4 feared dead, 9 injured in landslide at coal mine in Odisha

India is one of the most dangerous countries to be a coal miner, with one worker dying every seven days on average.

Update: 2019-07-24 06:24 GMT

Bhubaneshwar: Four workers are feared dead and nine have been injured in a landslide at a Coal India Ltd mine in Odisha, a company spokesman said on Wednesday.

India is one of the most dangerous countries to be a coal miner, with one worker dying every seven days on average in 2018 in mines operated by state-run Coal India and Singreni Collieries Co Ltd, according to government data.

The open cast mine in Odisha, with production capacity of 20,000 tonnes a day, had been shut after the late Tuesday accident, Dikken Mehra, a spokesman for Mahanadi Coalfields Ltd, a Coal India subsidiary told Reuters.
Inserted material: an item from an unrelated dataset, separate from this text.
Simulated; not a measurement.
{"series": "O₂ molecules in amorphous Ga–Zn oxide (Ga:Zn = 1:5)", "what_changes": "the site", "about": "These values are gathered from the members' own records, and the series may have further members that aren't given here. A pair of members is compared in the methods that have both. The methods disagree on it if two put it in opposite orders, each by more than any stated margin, and it's otherwise too close to tell if one is within that margin. Signs are counted likewise. A percentage is null where the mean size is within the margin. Agreement between methods doesn't show that they're right.", "quantities": [{"quantity": "the level (0/−2) from the conduction edge, in eV", "methods_and_checks": ["Plane-wave PAW DFT in our DFT code, in periodic amorphous cells of about 72 metal atoms that a learned potential quenched and r²SCAN relaxed. r²SCAN found the structures, and the hybrids are single points there. DD-PBE0 has 1/ε∞ of exact exchange, and HISS is a double range-separated hybrid. Each site is an O that was chosen beside its cell's widest void. \"HSE06, relaxed\" is no single point, but has each structure converged again in HSE06. At each charge DFT relaxed starting structures about the site. Where a first round of those gave a form of the wanted sort, with an even number of electrons, a learned potential proposed more. The lowest form of that sort was taken, which needn't be the lowest in the cell. Where hops were searched, it then settled, step by step, into any lower minimum that it reaches, with its charge kept, over less than 0.2 eV or before any hop. The film wasn't annealed about it. The two added O stay bonded: as a molecule at 0, a superoxide at −1 and a peroxide at −2. Unlike other even forms, the molecule was relaxed with spin, as a triplet. Two separate added O may lie lower, and so may the charge −4, as two oxide ions. The first starts lay within about 3.5 Å of the chosen O, and were followed wherever they relaxed to. No dispersion correction was added, which would lower a molecule's energy in the film. Its turning and rattling are treated as harmonic vibrations, which is crude in a wide void. A formation energy has the Fermi level at the same method's conduction edge, counts O from ½O₂ at rest, and has Kumagai and Oba's correction for a charge's images. A level (q/q′) is the Fermi level at which those charges' lowest forms tie. Unless they say otherwise, levels are counted from the same method's conduction edge in the perfect cell, with its atoms at rest, so a positive one is in the band. The valence edge is that cell's highest filled level, and a level under it means that the holes would rather be in the band. Two charges' forms may lie at different places, and what is calculated from both then includes the energy of that move. A site that has no such form, as one that traps nothing, has no value. At 30 sites of ten such defects in three compositions, r²SCAN's search was repeated with up to twice the starts and other random shakes. Of their 55 forms, 51 kept their energy within 0.05 eV. The other four differed by 0.3 to 0.5 eV (20 to 35% of r²SCAN's mean gap), two each way, so a search can miss a lower form. In cells four times as large, relaxed again in r²SCAN at the lower cutoff and with no new search, 55 formation energies moved by 0.13 eV, and 39 levels by 0.12 (root mean squares; both about 9% of that gap). Those of charged added O, of two holes and of two trapped electrons moved by up to 0.5. At the same structures, 16 r²SCAN levels differed in VASP by 0.04 eV, and 47 formation energies by 0.08 (root mean squares; 3 and 6% of that gap). From each method's conduction edge, 27 two-electron levels of added O, and of N, F or Cl in an O's place, lay on average 0.60 eV higher in r²SCAN than in the RPA with G₀W₀'s edge, and 0.42 higher in HSE06 (20 and 14% of G₀W₀'s gap). DD-PBE0's and HISS's differed from the RPA's by 2 and 4% of it (root mean squares). No energy or level of this defect in an amorphous film was compared with a measurement, so those and their trends with composition are unchecked. We found no sound measured energy of a peroxide of In, Ga or Zn. In crystals, the enthalpies of making Li₂O₂, SrO₂ and BaO₂ from their metals' oxides and O₂ were compared with measured ones, at 298 K and with r²SCAN's harmonic modes. HSE06's were too high by 0.29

“It will take at least a week to resume operations,” Mehra said.

India’s numerous illegal mines, often in remote hilly terrain, also have a poor safety record, although there is little data as many accidents go unreported.

In December, at least 15 miners were trapped in an illegal “rat-hole” coal mine in the northeastern state of Meghalaya.

Thousands of workers in Meghalaya, including children, have been killed in the so-called rat-hole mines, in which miners crawl into narrow shafts on bamboo ladders to dig for low-quality coal.